Defense purchasing and manufacturing accounts for at least 6 percent, and possibly as high as 10 percent, of the state's total gross domestic product, said Bob Ross, executive director of the office. More than 25,000 people work in the private-sector defense industry, while as many as 15,000 are employed by the Defense Department or Department of Homeland Security in the public sector.
The Defense Department paid Connecticut companies $12 billion in both 2008 and 2009, and $13.5 billion last year. It expects to pay nearly $13 billion this year. New London and Fairfield counties receive the overwhelming share of those defense dollars.
The East Hartford-based Pratt & Whitney is building engines for the Joint Strike Fighter while Sikorsky Aircraft Corp. manufactures military helicopters in Stratford. Electric Boat in Groton jointly builds two Virginia-class submarines a year with Newport News Shipbuilding in Virginia.
These programs are priorities for the Defense Department, Ross said. But across-the-board cuts would not take priorities for acquisition programs, missions or capabilities into consideration, making it "the most reckless public policy," he added.
Sen.

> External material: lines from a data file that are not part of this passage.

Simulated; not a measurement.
{"formula": "Mn7Pd9", "space_group": "I4/mmm", "property": "surface energy and work function", "of": {"face": "(1 0 1)", "termination": "half a plane of Mn2Pd2, with 2 Pd at 1.27 Å beneath it as cut"}, "method": {"name": "r²SCAN on a slab", "program": "dft", "known_error": "In our r²SCAN tests on four faces of Fe and Ni, work functions were 0.25 to 1.0 eV too low, and Fe's mean surface energy matched measurement; other magnets' are untested."}, "notes": ["The slab was started in the crystal's magnetic order, and no other was tried at the face.", "The surface stress is rough: in our test on one face of a metal, it went from 0.8 to 1.9 N/m with the mesh and the thickness.", "The moments are sizes, for each element's outermost atoms, however deep those lie. Each is within a sphere whose radius is about 0.4 of its atom's shortest bond, so a change in that bond at the face changes the value by that alone.", "The cut leaves half of one plane on each side, and a face that ends in a whole plane can have very different values.", "The slab is bare and stoichiometric. A learned potential (PET-OMat) chose its cut and starting positions, from which r²SCAN relaxed it. A reconstruction may have been missed, and no other thickness was tried.", "The remaining notes are on the crystal's structure and ground state.", "r²SCAN can give a metal moments that are too large, or that the real one lacks, and can choose the wrong order.", "r²SCAN's large moments on Mn made several metals' volumes over 5% too large in our tests."], "structure": {"cell": {"a": 8.037, "c": 7.321}, "sites": [["Mn", "2a", 0, 0, 0], ["Mn", "4c", 0, 0.5, 0], ["Mn", "8h", 0.2589, 0.2589, 0], ["Pd", "2b", 0, 0, 0.5], ["Pd", "16n", 0, 0.2518, 0.2399]], "relaxed_in": "r²SCAN", "starting_structure": "a calculated one from the Materials Cloud three-dimensional crystals database, as copied in the data set Massive Atomic Diversity", "slab": {"atoms": 64, "thickness_A": 10.8, "surface_cell": {"a": 8.04, "b": 10.87, "gamma": 90.0}}}, "values": {"surface_energy_J_per_m2": 1.91, "work_function_eV": 3.99, "tensile_surface_stress_averaged_over_directions_N_per_m": 0.8, "outer_atoms_move_out_from_slab_middle_A": {"Pd": -0.19, "Mn": -0.14}, "moment_within_spheres_of_topmost_atoms_μB": {"Mn": 4.26}, "their_moment_within_spheres_in_the_crystal_μB": {"Mn": 4.13}}, "ground_state": {"method": "r²SCAN", "program": "dft", "energy_above_hull_meV_per_atom": 0, "magnetic_order": "ferrimagnetic"}, "notes_on_the_results": {"notes": ["The cut breaks 36.6 Mn–Pd (2.66 to 2.76 Å), 13.7 Pd–Pd (2.78 to 2.86 Å) and 9.2 Mn–Mn (2.84 to 2.94 Å) bonds per nm², for the two new faces together.", "Another cut of this face gives 1.82 J/m², as the mean of its two sides."]}, "run_times": {"this_property": ["The learned potential PET-OMat, first guess at the structure, which DFT may not use (16 atoms): 12 s on 4 vCPUs (Intel Xeon).", "The learned potential PET-OMat, screening and relaxations of candidate slabs, 3 runs (at most 96 atoms): from 55 s (1 face) to 2.5 min (12 faces) on 16 vCPUs (AMD EPYC), summing to 4.8 min.", "r²SCAN relaxation in a fixed cell, 5 runs (spin-polarised, cell with vacuum, 4 steps): from 63 s (32 atoms, 36 k-points) to 5.0 min (80 atoms, 16 k-points) on 16 vCPUs, summing to 13 min.", "r²SCAN single point, 8 runs (spin-polarised): from 67 s (32 atoms, 64 k-points, cell with vacuum) to 6.2 min (16 atoms, 725 k-points) on 16 vCPUs, summing to 20 min.", "r²SCAN single point (16 atoms, 768 k-points, spin-polarised): 2.2 min on 4 vCPUs (AMD EPYC 9R45).", "Together these used 10 vCPU-hours.", "These runs were for 5 cuts of its faces together."]}}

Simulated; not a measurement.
{"formula": "NiSn3F9", "space_group": "Cc", "property": "Bader charges", "method": {"name": "r²SCAN+U (U = 2.4 eV on Ni), with Bader's analysis of the density", "program": "our DFT code", "known_error": "In our tests on over 100 crystals, our DFT code's and VASP's mean charges of an element differed by 0.01 e in the median, and by about 0.3 e at most, in perchlorates, where our DFT code's match a calculation with all the electrons."}, "notes": ["Sites are numbered by element in the order of the structure's list, and are given only where an element's atoms differ by 0.05 e or more.", "A Bader charge is not an oxidation state: in a salt it's usually smaller, and in an alloy it also counts how the atoms share the space.", "Our own script averages the atoms' charges, and gives any maximum of the density on a bond between two like atoms of a non-metal or metalloid to those atoms.", "The values leave out spin–orbit coupling.", "The remaining notes are on the crystal's structure and ground state.", "In our tests on five chlorides and bromides, the gap in r²SCAN with a U was up to 1.5 eV too narrow. We have tested no fluoride, whose gap may be several eV too narrow.", "r²SCAN+U can choose the wrong magnetic order, or give one to a crystal that really has none."], "caution": "The crystal's structure or ground state is in some doubt; see the notes after the results.", "structure": {"cell": {"a": 13.86, "b": 7.162, "c": 9.412, "beta": 114.5}, "sites": [["Ni", "4a", 0, 0.1902, 0], ["Sn", "4a", 0.0647, 0.4869, 0.2906], ["Sn", "4a", 0.2397, 0.0108, 0.3654], ["Sn", "4a", 0.3309, 0.4334, 0.7065], ["F", "4a", 0.0346, 0.2247, 0.8156], ["F", "4a", 0.0475, 0.4631, 0.0562], ["F", "4a", 0.1475, 0.1116, 0.1422], ["F", "4a", 0.1646, 0.289, 0.4285], ["F", "4a", 0.2057, 0.4023, 0.8123], ["F", "4a", 0.3178, 0.1433, 0.7377], ["F", "4a", 0.3515, 0.2169, 0.3724], ["F", "4a", 0.4395, 0.4375, 0.9404], ["F", "4a", 0.4754, 0.2879, 0.6931]], "relaxed_in": "r²SCAN+U (U = 2.4 eV on Ni)", "starting_structure": "a calculated one from the Alexandria database"}, "values": {"mean_charges_e": {"Ni": 1.49, "Sn": 1.82, "F": -0.77}, "charges_of_unlike_sites_e": {"Sn1": 2.19, "Sn2": 1.64, "Sn3": 1.64}, "mean_basin_volumes_Å3": {"Ni": 8.8, "Sn": 21.5, "F": 15.2}}, "ground_state": {"method": "r²SCAN+U", "program": "our DFT code", "energy_above_hull_meV_per_atom": 127, "magnetic_order": "antiferromagnetic"}, "notes_on_the_results": {"notes": ["The remaining notes are on the crystal's structure and ground state.", "A non-collinear magnetic order, of which none was calculated, is likely to be lower."]}, "run_times": {"this_property": ["Our DFT code, r²SCAN+U single point with Bader charges (26 atoms, 100 k-points, spin-polarised): 2.5 min on 16 vCPUs (AMD EPYC)."]}}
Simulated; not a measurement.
{"formula": "La2Sc2Sn2O", "space_group": "I4/mmm", "property": "surface energy and work function", "of": {"face": "(1 0 3)", "terminations": ["ScO, with Sn at 0.46 Å beneath it as cut", "Sn, with La2Sc at 1.30 Å beneath it as cut"]}, "method": {"name": "r²SCAN on a slab", "program": "dft", "known_error": "In our r²SCAN tests on four faces of Fe and Ni, work functions were 0.25 to 1.0 eV too low, and Fe's mean surface energy matched measurement; other magnets' are untested."}, "notes": ["The slab was started in the crystal's magnetic order, and no other was tried at the face.", "The surface stress is rough: in our test on one face of a metal, it went from 0.8 to 1.9 N/m with the mesh and the thickness.", "The cut breaks 12.3 La–Sn (3.28 to 3.48 Å), 8.2 La–Sc (3.71 Å), 4.1 Sc–Sc (3.16 Å), 4.1 Sc–Sn (3.07 Å), 2.1 La–O (2.96 Å) and 2.1 Sc–O (2.24 Å) bonds per nm², for the two new faces together.", "The slab's two sides differ, so its energy and stress are their means, and any pair of numbers is in the order of the terminations.", "The slab is bare and stoichiometric. A learned potential (PET-OMat) chose its cut and starting positions, from which r²SCAN relaxed it, with its middle held. A reconstruction may have been missed, and no other thickness was tried.", "The values leave out spin–orbit coupling.", "The remaining notes are on the crystal's structure and ground state.", "r²SCAN can give a metal moments that are too large, or that the real one lacks, and can choose the wrong order."], "structure": {"cell": {"a": 4.473, "c": 17.102}, "sites": [["La", "4e", 0, 0, 0.1729], ["Sc", "4c", 0, 0.5, 0], ["Sn", "4e", 0, 0, 0.3767], ["O", "2a", 0, 0, 0]], "relaxed_in": "r²SCAN", "starting_structure": "a calculated one from the Alexandria database", "slab": {"atoms": 21, "thickness_A": 10.6, "surface_cell": {"a": 4.47, "b": 11.1, "gamma": 101.6}}}, "values": {"mean_surface_energy_J_per_m2": 1.18, "work_function_eV": [3.16, 3.89], "mean_tensile_surface_stress_averaged_over_directions_N_per_m": 0.8, "outer_atoms_move_out_from_slab_middle_A": [{"Sc": -0.1, "O": -0.29}, {"Sn": -0.08}]}, "ground_state": {"method": "r²SCAN", "program": "dft", "energy_above_hull_meV_per_atom": 0, "magnetic_order": "ferromagnetic", "kind_of_order_is_decided_in_this_method": false}, "notes_on_the_results": {"notes": ["Another cut of this face gives 1.17 J/m²."]}, "run_times": {"this_property": ["The learned potential PET-OMat, first guess at the structure, which DFT may not use (7 atoms): 10 s on 4 vCPUs (Intel Xeon).", "The learned potential PET-OMat, screening and relaxations of candidate slabs, 3 runs (at most 96 atoms): from 37 s (1 face) to 1.9 min (13 faces) on 16 vCPUs, summing to 3.2 min.", "r²SCAN relaxation in a fixed cell, 5 runs (spin-polarised, cell with vacuum): from 24 s (14 atoms, 81 k-points, 5 steps) to 10 min (42 atoms, 27 k-points, 6 steps) on 16 vCPUs, summing to 27 min.", "r²SCAN single point, 10 runs (spin-polarised): from 17 s (14 atoms, 169 k-points, cell with vacuum) to 5.5 min (21 atoms, 78 k-points, cell with vacuum) on 16 vCPUs, summing to 25 min.", "Together these used 15 vCPU-hours.", "These runs were for 5 cuts of its faces together."]}}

Joe Lieberman, D-Conn., said, "Almost all of our vital social and defense programs would be jeopardized." The governor's spokeswoman, Colleen Flanagan, said that in such a scenario, it is certain that the resulting cuts would "impact our state significantly."
EB spokesman Robert Hamilton said it was "too speculative" at this point to comment on the potential impact to the shipyard, but it's something they are "watching very closely."
The state could also suffer if the Pentagon closes military bases to reduce its budget.
The Pentagon nearly closed the Naval Submarine Base in Groton during the 2005 Defense Base Closure and Realignment process. The facility's annual economic impact to the state is roughly $4.5 billion, with 15,000 jobs tied to it.
Slashing the defense budget by $600 billion would "almost require" base closures, Courtney said. A spokesman for the sub base said he wouldn't comment on the impact of the possible cuts since the super committee hasn't made its recommendations.
Ross said he doubts there will be another formal BRAC in the near future because the 2005 round, the costliest ever, did not produce the expected savings and it takes time to realize those savings because the Defense Department pays to implement the BRAC commission's recommendations.
Instead, Ross worries that the Pentagon could cut back on missions and capabilities at the base, causing some of the same effects as a BRAC - fewer jobs and less of an economic impact. He calls it "hollowing a base from within."
Sen. Richard Blumenthal, D-Conn., said there's no question that the nation needs to "put our fiscal house in order."
"But I think there are ways to make smart cuts - not just cuts across the board - smart but intelligent cuts of wasteful and unnecessary spending," he said.
Reducing health care delivery costs, closing loopholes that encourage companies to send jobs overseas and eliminating subsidies for ethanol and oil and gas interests are just a few of the ways to cut spending and bolster revenues, Blumenthal said. Such actions can help reach the super committee's target and "avoid real harm to Connecticut citizens."
Blumenthal has urged members of the super committee to come to a consensus to avoid the across-the-board cuts.
"I'm hopeful that there will be an agreement," he said, "but there's no certainty."